Image by scazon, via Flickr on a Creative Commons licence

We may be back in recession, but Britain is enjoying a summer of celebration.

The Diamond Jubilee, Euro 2012 football championships and London Olympics (less than 40 days to go!) will combine to lift the national mood and provide a £1bn boost to the nation’s ailing economy, according to experts.

You may think Britain’s journalists, along with retailers and pub landlords, would be among those rubbing their hands with glee at this prospect – and to a certain extent you’d be right.

A summer of key national events offers welcome relief from the usual news drought of ‘silly season’, and the opportunity to boost circulation figures and audiences.

There is, however, one side effect of key national events that is sure to cause anger in newsrooms across the land, and leave exasperated hacks praying for September and the return to day-to-day normality.

We are referring, of course, to the ‘shoehorn’ press release. That is, a release that seeks to link an organisation’s news announcement to said major event by any means possible. The more tenuous the link, the better (apparently).

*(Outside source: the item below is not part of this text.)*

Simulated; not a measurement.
{"material": "amorphous Sc₀.₈Ho₀.₂O₁.₀₉N₀.₂₇ on monolayer WSe₂", "family": "amorphous insulators on monolayer channels", "design": {"channel": "WSe2", "host": "Sc", "guest": "Ho", "share": 0.2, "nitrogen": 0.2}, "what": "one cell of amorphous Sc₀.₈Ho₀.₂O₁.₀₉N₀.₂₇", "formula": "Ho9Sc36N13O48", "method": "Quenched from the melt with the learned potential PET-MAD, which also gave the vibrations, and relaxed with its cell in r²SCAN (our DFT code). The gap with vibrations is from one snapshot, so its difference from the gap at rest is noisy. A gap is at Γ. It passes over one filled level for every 20 anions, and up to as many empty ones that are spread over fewer than ten atoms. The optical permittivity is from r²SCAN in VASP.", "check_against_measurements": {"summary": "This method failed its check, against 20 barriers for holes by photoemission on MoS₂ and WS₂ of one or more layers. A change of insulator was 1.31 eV off (root mean square), where 0.5 was allowed and predicting no change gives 1.28. The values were 1.0 eV off, and the worst, one each of TiO₂ and ZnO, 2.5 eV. Three changes of channel on silica were 0.95 eV off, against 0.57. Six conduction edges by internal photoemission were from 0.4 eV too low to 1.4 eV too high. These figures are from before hydrogen was tethered to the anions in the melt. The channel's gap, which the barrier for electrons subtracts, is unchecked, as are the density, the permittivity and the bonds.", "properties": {}}, "known_limit": "Where our DFT code holds a lanthanide's 4f shell in the core, it uses pslibrary's PAW files with an added f projector. That projector was set by agreement with VASP, so a repeat in VASP isn't wholly independent.", "caveats": ["The learned potential treated Ho as Y. DFT has Ho with its 4f shell in the core, so the edges leave out any 4f levels.", "By our own rule, a cell is partly crystallised if its cations' strongest Bragg peak is over half a perfect crystal's. Glassy ones have 0.15 to 0.4 of it, and some lie between.", "The hybrid's gaps of these glasses can miss those of real films by about 2 eV either way. Silica's is 9.9 eV against a measured 8.9 (Afanas'ev and Stesmans, 2000)."], "quench_ps": 13.8, "partly_crystallised": false, "gap_ev": {"r2scan": 3.252, "hse06": 4.102, "dielectric_dependent_pbe0": 4.57, "dielectric_dependent_pbe0_with_vibrations": 4.414}, "cations": {"Ho": {"anions_around": 6.222, "median_bond_angstrom": 2.284}, "Sc": {"anions_around": 5.306, "median_bond_angstrom": 2.108}}, "largest_force_left_ev_angstrom": 0.031, "structure_from_learned_potential": {"lattice_angstrom": [[11.249, 0.0, 0.0], [0.0, 11.249, 0.0], [0.0, 0.0, 11.249]], "sites_fractional": [["Ho", 0.7288, 0.3889, 0.2716], ["O", 0.8846, 0.7648, 0.0217], ["O", 0.1879, 0.7611, 0.4746], ["Ho", 0.0292, 0.1111, 0.1935], ["Sc", 0.2246, 0.6291, 0.3484], ["O", 0.1795, 0.4996, 0.7172], ["O", 0.3429, 0.2977, 0.0297], ["Sc", 0.5806, 0.0732, 0.8432], ["O", 0.6724, 0.6082, 0.8409], ["O", 0.0824, 0.5409, 0.4128], ["O", 0.3462, 0.3003, 0.7177], ["O", 0.9631, 0.512, 0.1814], ["O", 0.0496, 0.9514, 0.5917], ["N", 0.6812, 0.9598, 0.9473], ["Sc", 0.5955, 0.7809, 0.3954], ["Ho", 0.8976, 0.6454, 0.8502], ["Sc", 0.2829, 0.9174, 0.5104], ["O", 0.6135, 0.4068, 0.4456], ["Ho", 0.064, 0.6411, 0.5928], ["Sc", 0.556, 0.9154, 0.0819], ["O", 0.1591, 0.1137, 0.7604], ["Ho", 0.744, 0.5117, 0.5556], ["Sc", 0.4907, 0.5967, 0.8964], ["Sc", 0.0342, 0.6709, 0.111], ["O", 0.3834, 0.9504, 0.1203], ["O", 0.9513, 0.2317, 0.052], ["O", 0.5235, 0.5426, 0.0734], ["Sc", 0.2676, 0.394, 0.5872], ["N", 0.0584, 0.5775, 0.9562], ["O", 0.6997, 0.3578, 0.0624], ["O", 0.9172, 0.5271, 0.6706], ["O", 0.3168, 0.5506, 0.9502], ["Sc", 0.0298, 0.1377, 0.6231], ["Sc", 0.3013, 0.3841, 0.8757], ["O", 0.8629, 0.4287, 0.4156], ["Sc", 0.862, 0.9196, 0.9312], ["O", 0.6934, 0.9158, 0.4874], ["N", 0.5077, 0.7705, 0.9743], ["O", 0.2286, 0.8268, 0.9154], ["Sc", 0.2566, 0.3291, 0.1908], ["Ho", 0.7556, 0.1604, 0.0571], ["O", 0.9463, 0.2461, 0.7423], ["Ho", 0.0401, 0.8715, 0.3944], ["Sc", 0.7761, 0.2029, 0.6944], ["Sc", 0.91, 0.6071, 0.3337], ["Sc", 0.1169, 0.9099, 0.7639], ["O", 0.4025, 0.0592, 0.8777], ["Sc", 0.8375, 0.8667, 0.19], ["N", 0.2108, 0.7221, 0.1783], ["O", 0.7334, 0.1886, 0.2604], ["Sc", 0.3877, 0.8571, 0.8348], ["Sc", 0.5411, 0.2756, 0.5499], ["Sc", 0.7654, 0.0734, 0.4085], ["O", 0.6056, 0.6539, 0.5334], ["Sc", 0.5181, 0.3631, 0.0599], ["O", 0.1235, 0.3319, 0.9082], ["O", 0.6899, 0.3591, 0.664], ["O", 0.4034, 0.6886, 0.7571], ["O", 0.1808, 0.0107, 0.3759], ["O", 0.9129, 0.7318, 0.4996], ["N", 0.8485, 0.0995, 0.5667], ["O", 0.5473, 0.9121, 0.7378], ["N", 0.1649, 0.0646, 0.053], ["N", 0.306, 0.49, 0.2484], ["N", 0.0558, 0.7415, 0.7573], ["O", 0.3861, 0.3216, 0.4654], ["N", 0.9615, 0.7572, 0.2568], ["O", 0.808, 0.8163, 0.7805], ["O", 0.5834, 0.1334, 0.4376], ["Sc", 0.3533, 0.613, 0.1259], ["N", 0.4489, 0.8456, 0.4869], ["Sc", 0.4523, 0.4743, 0.3653], ["Sc", 0.6215, 0.6623, 0.1657], ["Sc", 0.6427, 0.8028, 0.8442], ["O", 0.8845, 0.4392, 0.8912], ["Sc", 0.5309, 0.1778, 0.2679], ["Sc", 0.4374, 0.6862, 0.5815], ["O", 0.4907, 0.6509, 0.2859], ["O", 0.9036, 0.9943, 0.3214], ["O", 0.5313, 0.3519, 0.2408], ["O", 0.9748, 0.0087, 0.8329], ["O", 0.3592, 0.0841, 0.541], ["O", 0.7124, 0.2005, 0.866], ["O", 0.7352, 0.5895, 0.2807], ["Sc", 0.1849, 0.648, 0.855], ["Sc", 0.0635, 0.1524, 0.9156], ["O", 0.5014, 0.4084, 0.8818], ["N", 0.1312, 0.2766, 0.5378], ["Sc", 0.2478, 0.1757, 0.4072], ["N", 0.6543, 0.8399, 0.2181], ["Sc", 0.3485, 0.1123, 0.0555], ["O", 0.8847, 0.0085, 0.0867], ["Sc", 0.5399, 0.9914, 0.5613], ["Sc", 0.9918, 0.4156, 0.0306], ["Sc", 0.0193, 0.4055, 0.7666], ["Ho", 0.6982, 0.407, 0.861], ["N", 0.1165, 0.266, 0.2832], ["O", 0.5788, 0.1396, 0.6732], ["O", 0.3423, 0.557, 0.4969], ["O", 0.2889, 0.9202, 0.6945], ["Ho", 0.8568, 0.8898, 0.6115], ["Sc", 0.0357, 0.3667, 0.4065], ["O", 0.3507, 0.1815, 0.2482], ["Sc", 0.2279, 0.8833, 0.0867], ["Sc", 0.3244, 0.1165, 0.7167], ["O", 0.5463, 0.1376, 0.0887]]}, "structure_after_r2scan": {"lattice_angstrom": [[11.329, 0.044, -0.335], [0.044, 11.18, 0.041], [-0.335, 0.041, 11.167]], "sites_fractional": [["Ho", 0.7223, 0.3879, 0.2714], ["O", 0.8855, 0.7643, 0.0199], ["O", 0.1853, 0.7607, 0.4796], ["Ho", 0.0406, 0.1025, 0.1913], ["Sc", 0.2217, 0.6292, 0.3535], ["O", 0.1753, 0.5004, 0.7222], ["O", 0.344, 0.2979, 0.0245], ["Sc", 0.5804, 0.0763, 0.8454], ["O", 0.672, 0.6084, 0.8524], ["O", 0.0888, 0.5374, 0.4246], ["O", 0.334, 0.3002, 0.7198], ["O", 0.9695, 0.5103, 0.1893], ["O", 0.0466, 0.9563, 0.589], ["N", 0.6844, 0.9615, 0.9546], ["Sc", 0.5968, 0.7786, 0.3968], ["Ho", 0.8904, 0.6458, 0.8501], ["Sc", 0.2861, 0.9144, 0.506], ["O", 0.6187, 0.4005, 0.4413], ["Ho", 0.0613, 0.6426, 0.5973], ["Sc", 0.558, 0.9211, 0.0837], ["O", 0.1552, 0.113, 0.7616], ["Ho", 0.7495, 0.5046, 0.552], ["Sc", 0.4904, 0.5967, 0.9013], ["Sc", 0.0321, 0.6698, 0.1148], ["O", 0.3876, 0.9527, 0.1211], ["O", 0.9494, 0.228, 0.0497], ["O", 0.5215, 0.5376, 0.0776], ["Sc", 0.2637, 0.3958, 0.5812], ["N", 0.0545, 0.5746, 0.9579], ["O", 0.701, 0.3563, 0.0652], ["O", 0.9149, 0.5341, 0.6731], ["O", 0.3163, 0.5556, 0.9498], ["Sc", 0.0274, 0.1426, 0.6159], ["Sc", 0.2943, 0.3902, 0.8712], ["O", 0.8657, 0.4268, 0.4136], ["Sc", 0.8638, 0.921, 0.9286], ["O", 0.6943, 0.9112, 0.4962], ["N", 0.514, 0.77, 0.9828], ["O", 0.2325, 0.8288, 0.9125], ["Sc", 0.2624, 0.3292, 0.1839], ["Ho", 0.7595, 0.1585, 0.0626], ["O", 0.9527, 0.2511, 0.742], ["Ho", 0.0354, 0.875, 0.4013], ["Sc", 0.7817, 0.1999, 0.702], ["Sc", 0.908, 0.6087, 0.3358], ["Sc", 0.1172, 0.9156, 0.7652], ["O", 0.4022, 0.0593, 0.8739], ["Sc", 0.8377, 0.8674, 0.1871], ["N", 0.2104, 0.722, 0.1769], ["O", 0.7287, 0.1876, 0.2616], ["Sc", 0.3879, 0.8585, 0.8321], ["Sc", 0.5486, 0.2708, 0.5454], ["Sc", 0.7618, 0.0658, 0.4072], ["O", 0.6098, 0.6449, 0.5313], ["Sc", 0.5198, 0.357, 0.055], ["O", 0.1218, 0.3337, 0.9177], ["O", 0.6953, 0.359, 0.6667], ["O", 0.4131, 0.6928, 0.7567], ["O", 0.1745, 0.0111, 0.3654], ["O", 0.9133, 0.7343, 0.4978], ["N", 0.8455, 0.102, 0.5674], ["O", 0.5433, 0.915, 0.7426], ["N", 0.1646, 0.0618, 0.0467], ["N", 0.3044, 0.4904, 0.2514], ["N", 0.044, 0.7492, 0.7585], ["O", 0.3881, 0.3231, 0.4695], ["N", 0.9648, 0.7567, 0.2587], ["O", 0.799, 0.8173, 0.7806], ["O", 0.5812, 0.1275, 0.4351], ["Sc", 0.3536, 0.6133, 0.132], ["N", 0.4505, 0.8418, 0.4865], ["Sc", 0.4538, 0.4753, 0.3677], ["Sc", 0.6163, 0.6671, 0.1616], ["Sc", 0.6415, 0.8022, 0.8511], ["O", 0.8805, 0.4396, 0.8944], ["Sc", 0.5312, 0.1739, 0.2624], ["Sc", 0.4476, 0.6831, 0.5834], ["O", 0.4912, 0.6518, 0.2824], ["O", 0.8991, 0.9938, 0.3203], ["O", 0.5261, 0.3494, 0.2379], ["O", 0.9652, 0.0104, 0.8217], ["O", 0.36, 0.0816, 0.5391], ["O", 0.7156, 0.2015, 0.871], ["O", 0.7359, 0.5888, 0.2762], ["Sc", 0.1764, 0.6522, 0.8644], ["Sc", 0.056, 0.1563, 0.9101], ["O", 0.4993, 0.4103, 0.8781], ["N", 0.1343, 0.2713, 0.5245], ["Sc", 0.2512, 0.1753, 0.402], ["N", 0.6574, 0.8442, 0.2239], ["Sc", 0.346, 0.1126, 0.0465], ["O", 0.8934, 0.0073, 0.0856], ["Sc", 0.5441, 0.9888, 0.5638], ["Sc", 0.9913, 0.4101, 0.0394], ["Sc", 0.016, 0.4138, 0.7768], ["Ho", 0.6955, 0.4066, 0.8639], ["N", 0.1202, 0.2701, 0.2663], ["O", 0.5868, 0.1388, 0.673], ["O", 0.3474, 0.5581, 0.4967], ["O", 0.2833, 0.9215, 0.6907], ["Ho", 0.8635, 0.8882, 0.6192], ["Sc", 0.0379, 0.3683, 0.3891], ["O", 0.3519, 0.1784, 0.2458], ["Sc", 0.233, 0.883, 0.0868], ["Sc", 0.3167, 0.1175, 0.7124], ["O", 0.5453, 0.1412, 0.0805]]}, "run_times": ["r²SCAN and HSE06 on the channel in our DFT code, 2 runs (3 to 12 atoms): 24 to 45 s each on 16 vCPUs (AMD EPYC, Intel Xeon).", "melt, quench and vibrations of the glass with PET-MAD, 6 runs (106 atoms): 2,029 to 2,406 s each on 4 vCPUs (AMD EPYC).", "r²SCAN relaxation of the glass in our DFT code, 6 runs (106 atoms): 216 to 1,196 s each on 16 vCPUs (AMD EPYC, Intel Xeon).", "levels of the glass in our DFT code, once with HSE06 and twice with dielectric-dependent PBE0, 6 runs (106 atoms): 260 to 444 s each on 16 vCPUs (AMD EPYC).", "melt and quench of the film with PET-MAD, 16 runs (139 atoms): 805 to 3,148 s each on 4 vCPUs (AMD EPYC, Intel Xeon).", "relaxation of the sheet on the film with PET-MAD and D3, 16 runs (175 atoms): 411 to 931 s each on 4 vCPUs (AMD EPYC).", "r²SCAN+rVV10 relaxation of the stack in our DFT code, 16 runs (175 atoms): 119 to 485 s each on 16 vCPUs (AMD EPYC, Intel Xeon)."]}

Last year was all about the royal wedding, and examples for 2012 could include:

  • “As the Queen celebrates 60 years on the throne, we are marking our own special anniversary”
  • “With Euro 2012 now under way, companies across the region are being warned they could score an own goal if they fail to buy our latest product”

The problem with this tactic is not only that it annoys journalists and sounds slightly ridiculous, but also that it significantly reduces the chances of your release gaining coverage.

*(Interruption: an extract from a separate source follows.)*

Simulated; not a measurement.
{"formula": "Sc2Rh", "space_group": "Fd-3m", "property": "relaxed structure and formation energy", "method": {"name": "r²SCAN", "program": "dft", "known_error": "On alloys and other crystals with few anions or none in our tests, it missed measured formation enthalpies by 0.05 eV per atom and volumes by 1.5% on average. Its competing phases and elements may have used any of our builds. Put on one zero, their energies agreed within 0.13 meV per atom in nine of ten, but about one magnetic run in fifty ended in another state."}, "notes": ["A learned potential took the relaxation's first steps, and DFT finished it. No distortion of lower symmetry was looked for, except any that an order of spins or orbitals brings, so the crystal may be unstable against one.", "The hull is built from a list of measured and predicted phases of these elements, in the same method. Most of those were relaxed by a learned potential and then loosely by DFT, which in a few left the potential's cell as it was.", "In our tests the cohesive energies of 22 transition metals missed by 0.4 eV per atom on average, and a compound carries its elements' errors in proportion.", "The states at the Fermi level are averaged over about 0.1 eV.", "A label such as Sc1 counts that element's sites, in the structure's order.", "The formation energy is relative to hcp Sc (ferromagnetic in r²SCAN, unlike the real metal; the moments lower that metal by about 40 meV per Sc atom) and fcc Rh."], "values": {"formation_energy_eV_per_atom": -0.708, "energy_above_hull_meV_per_atom": 28, "cohesive_energy_eV_per_atom": 5.21, "band_gap_eV": 0.0, "states_at_fermi_level_per_eV_per_atom": 1.02, "unenhanced_sommerfeld_coefficient_mJ_per_K2_per_mol_of_atoms": 2.39, "density_g_per_cm3": 5.54, "volume_Å3_per_atom": 19.28, "magnetic_order": "none", "dimensions_of_bonding": 3, "is_polar": false, "nearest_neighbours_Å": {"Sc–Rh": 2.71}, "neighbours": {"Sc1": "6 Rh at 2.71 Å and 6 Sc at 3.18 Å [icosahedron]", "Sc2": "4 Rh (2 at 2.79 and 2 at 3.16 Å, the nearest two 167° apart) and 10 Sc (2 at 3.18, 4 at 3.23 and 4 at 3.26 Å)", "Rh": "9 Sc (3 at 2.71, 3 at 2.79 and 3 at 3.16 Å) and 3 Rh at 3.14 Å [icosahedron]"}, "lowest_mixture_of_other_formulas": [{"formula": "Sc11Rh4", "space_group": "Fm-3m", "share_of_atoms": 0.714, "formation_energy_eV_per_atom": -0.601, "structure_is_by_analogy": true}, {"formula": "ScRh", "space_group": "Pm-3m", "share_of_atoms": 0.286, "formation_energy_eV_per_atom": -1.075, "structure_is_from": "the Materials Project"}], "energy_above_that_mixture_meV_per_atom": 28}, "structure": {"origin_choice": 2, "cell": {"a": 12.278}, "sites": [["Sc", "16c", 0, 0, 0], ["Sc", "48f", 0.4389, 0.125, 0.125], ["Rh", "32e", 0.2153, 0.2153, 0.2153]], "relaxed_in": "r²SCAN", "before_relaxation": {"source": "a calculated one from the Alexandria database", "space_group": "Fd-3m", "origin_choice": 2, "cell": {"a": 12.316}, "sites": [["Sc", "16c", 0, 0, 0], ["Sc", "48f", 0.4394, 0.125, 0.125], ["Rh", "32e", 0.2159, 0.2159, 0.2159]]}}, "notes_on_the_results": {"notes": ["Another structure of this formula, one built by analogy in space group I4/mcm, lies 1 meV per atom above the crystal, which counts as a tie, and its volume is about 4% larger.", "The relaxed crystal is itself among the listed phases, one built by analogy with a form of Sc₂Ir.", "No lower state came from starting with parallel or opposed spins."]}, "run_times": {"relaxation_and_ground_state": ["The learned potential PET-MAD, first guess at the structure, which DFT may not use (24 atoms): 13 s on 4 vCPUs (AMD EPYC).", "r²SCAN single point, 10 runs (24 atoms): from 11 s (4×4×4 k-mesh, light settings) to 40 s (6×6×6 k-mesh) on 4 vCPUs (Intel Xeon), summing to 5.3 min.", "r²SCAN single point, 10 runs (spin-polarised, light settings): from 18 s (24 atoms, 4×4×4 k-mesh) to 59 s (48 atoms, 32 k-points) on 16 vCPUs (Intel Xeon), summing to 6.2 min.", "r²SCAN relaxation (24 atoms, 5×5×5 k-mesh, 4 steps): 13 s on 16 vCPUs (Intel Xeon).", "r²SCAN single point with band energies (24 atoms, 5×5×5 k-mesh, bands at 29 k-points): 20 s on 16 vCPUs (Intel Xeon).", "Together these used 2.2 vCPU-hours."]}}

As former journalists, we know that news editors are inundated with wave after wave of ‘shoehorn’ press releases during national events. If every one was used, think of the sheer number of releases that would appear in print and online with similar intros. No half-decent news editor is going to let that happen. ‘Shoehorn’ releases are likely to be spiked, and rightly so.

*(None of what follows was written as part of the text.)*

9.75], [1.238, 2.54, 9.724], [-4.94, 8.274, 9.777], [-1.558, 7.512, 9.776], [1.647, 4.574, 11.14], [3.117, 2.244, 11.23], [0.363, 7.018, 11.243], [-5.849, 6.641, 11.31], [-3.395, 7.758, 11.571], [-0.632, 3.254, 11.931], [0.724, 0.994, 12.051], [-1.915, 5.583, 12.072], [-3.954, 6.057, 13.104], [-2.896, 9.672, 13.116], [-1.442, 7.569, 13.117], [-1.251, 1.419, 13.196], [-2.533, 3.655, 13.198], [-5.08, 8.387, 13.159], [0.032, 5.094, 13.208], [1.3, 2.911, 13.218], [-3.319, 7.91, 14.619], [0.318, 6.927, 14.662], [-5.635, 6.593, 14.696], [3.033, 2.267, 14.672], [1.695, 4.612, 14.818], [-0.609, 3.271, 14.761], [0.733, 0.928, 14.795], [-1.985, 5.597, 14.81], [-0.156, 5.118, 16.235], [-1.492, 7.449, 16.213], [-2.849, 9.728, 16.203], [-1.088, 1.412, 16.234], [-2.467, 3.788, 16.237], [-3.828, 6.101, 16.205], [-5.111, 8.425, 16.206], [1.218, 2.753, 16.237], [0.328, 6.929, 17.751], [-5.622, 6.598, 17.746], [0.728, 0.933, 17.734], [-0.627, 3.269, 17.735], [-1.982, 5.602, 17.74], [-3.316, 7.927, 17.728], [3.034, 2.266, 17.752], [1.683, 4.598, 17.765], [-0.143, 5.103, 19.227], [-1.487, 7.438, 19.235], [-2.836, 9.753, 19.234], [-1.108, 1.437, 19.228], [-2.46, 3.769, 19.228], [-3.81, 6.096, 19.237], [-5.134, 8.424, 19.238], [1.204, 2.768, 19.229]]}}, {"contact_face": "(110)", "contact_strains_percent": [3.1, -5.3], "area_angstrom2": 65.5, "formula": "C72Be37Pd42Si81", "electron_barrier_eV": 1.1, "hole_barrier_eV": 2.03, "interface_energy_J_per_m2": 1.73, "rough_electron_barrier_at_the_opposite_face_eV": 1.82, "k_mesh": [6, 2, 1], "largest_force_eV_per_angstrom": 0.1, "relaxation_settled": true, "thickest_mixed_layer_angstrom": 0.0, "contact_atoms": 79, "contact_atoms_over_3.6_angstrom_from_the_semiconductors": 56, "structure_from_the_learned_potential": {"lattice_angstrom": [[4.614, 2.664, 0.0], [-6.152, 10.655, 0.0], [1.574, 0.061, 38.762]], "species": ["Be", "Be", "Be", "Be", "Be", "Pd", "Pd", "Pd", "Be", "Pd", "Pd", "Pd", "Pd", "Be", "Pd", "Pd", "Be", "Be", "Pd", "Be", "Pd", "Pd", "Si", "Si", "Si", "Si", "Si", "Si", "Si", "Si", "Si", "C", "C", "C", "C", "C", "C", "C", "C", "Si", "Si", "Si", "Si", "Si", "Si", "Si", "Si", "C", "C", "C", "C", "C", "C", "C", "C", "Si", "Si", "Si", "Si", "Si", "Si", "Si", "Si", "C", "C", "C", "C", "C", "C", "C", "C", "Si", "Si", "Si", "Si", "Si", "Si", "Si", "Si", "C", "C", "C", "C", "C", "C", "C", "C", "Si", "Si", "Si", "Si", "Si", "Si", "Si", "Si", "C", "C", "C", "C", "C", "C", "C", "C", "Si", "Si", "Si", "Si", "Si", "Si", "Si", "Si", "C", "C", "C", "C", "C", "C", "C", "C", "Si", "Si", "Si", "Si", "Si", "Si", "Si", "Si", "C", "C", "C", "C", "C", "C", "C", "C", "Si", "Si", "Si", "Si", "Si", "Si", "Si", "Si", "C", "C", "C", "C", "C", "C", "C", "C", "Si", "Si", "Si", "Si", "Si", "Si", "Si", "Si", "C", "C", "C", "C", "C", "C", "C", "C", "Si", "Si", "Si", "Si", "Si", "Si", "Si", "Si", "Pd", "Pd", "Pd", "Pd", "Pd", "Be", "Pd", "Be", "Be", "Pd", "Pd", "Pd", "Pd", "Pd", "Pd", "Be", "Be", "Be", "Be", "Be", "Be", "Pd", "Be", "Pd", "Be", "Pd", "Be", "Pd", "Be", "Pd", "Be", "Pd", "Be", "Pd", "Be", "Pd", "Be", "Pd", "Be", "Pd", "Be", "Pd", "Be", "Pd", "Be", "Pd", "Be", "Pd", "Be", "Pd", "Be", "Pd", "Be", "Pd", "Be", "Pd", "Be"], "cartesian_positions_angstrom": [[-1.888, 12.001, -14.792], [0.179, 8.371, -14.802], [-2.167, 7.035, -14.79], [-4.213, 10.647, -14.757], [2.151, 4.816, -14.756], [-0.224, 1.12, -14.841], [-2.005, 9.526, -14.858], [-2.262, 4.568, -14.888], [-0.061, 3.518, -14.741], [0.009, 5.961, -14.791], [-4.306, 8.174, -14.72], [2.115, 2.434, -14.721], [-1.303, 2.748, -12.812], [-1.115, 5.152, -12.829], [-1.097, 7.76, -12.77], [-5.456, 10.079, -12.757], [0.922, 1.763, -12.785], [-3.179, 8.928, -12.777], [-3.052, 11.243, -12.742], [1.199, 6.532, -12.778], [-3.239, 6.176, -12.74], [0.976, 4.15, -12.609], [-0.79, 10.206, -12.61], [1.519, 2.7, -10.459], [-6.12, 10.637, -10.438], [-1.526, 2.682, -10.433], [0.038, 5.298, -10.428], [-1.514, 7.974, -10.41], [1.533, 8.031, -10.416], [-3.083, 10.691, -10.4], [-0.048, 10.628, -10.367], [3.089, 3.547, -9.831], [-3.085, 8.876, -9.83], [1.544, 6.24, -9.794], [-1.513, 6.199, -9.773], [1.531, 0.916, -9.768], [-1.548, 11.551, -9.717], [0.002, 3.552, -9.727], [-0.002, 8.87, -9.712], [3.077, 3.551, -7.908], [-3.076, 8.882, -7.894], [1.54, 6.224, -7.887], [-1.526, 6.21, -7.875], [1.533, 0.902, -7.877], [-1.543, 11.55, -7.85], [-0.0, 3.552, -7.859], [0.001, 8.875, -7.847], [1.544, 4.445, -7.268], [-3.068, 7.107, -7.259], [-0.008, 1.774, -7.254], [-4.609, 9.775, -7.259], [3.07, 1.788, -7.251], [-1.544, 9.766, -7.248], [0.004, 7.098, -7.242], [-1.54, 4.441, -7.248], [-3.079, 12.437, -5.355], [-0.003, 1.774, -5.357], [-1.541, 9.768, -5.352], [-4.611, 9.77, -5.357], [0.002, 7.102, -5.35], [-3.072, 7.109, -5.357], [1.542, 4.442, -5.362], [-1.539, 4.442, -5.352], [-1.539, 11.546, -4.725], [1.537, 0.89, -4.723], [0.002, 8.882, -4.724], [-3.077, 8.881, -4.72], [1.539, 6.214, -4.721], [-1.538, 6.218, -4.72], [3.074, 3.554, -4.72], [0.002, 3.553, -4.727], [-1.538, 11.543, -2.832], [1.538, 0.888, -2.832], [0.0, 8.879, -2.832], [-3.076, 8.879, -2.832], [1.538, 6.215, -2.832], [-1.538, 6.215, -2.832], [3.076, 3.552,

Let’s be clear. There is absolutely nothing wrong with a PR campaign that uses a national event to raise awareness of a genuinely important issue, such as the warning from the NHS Blood and Transplant Service that a drop in people giving blood over the Jubilee weekend led to national stocks falling by seven per cent.

This, indeed, is PR at its smartest – but such examples are few and far between.

For the most part, we recommend resisting the urge to create an artificial ‘hook’ for your release. News editors will be pleased to receive anything that doesn’t mention Euro 2012 or the London Olympics for the next few months, if only for the novelty.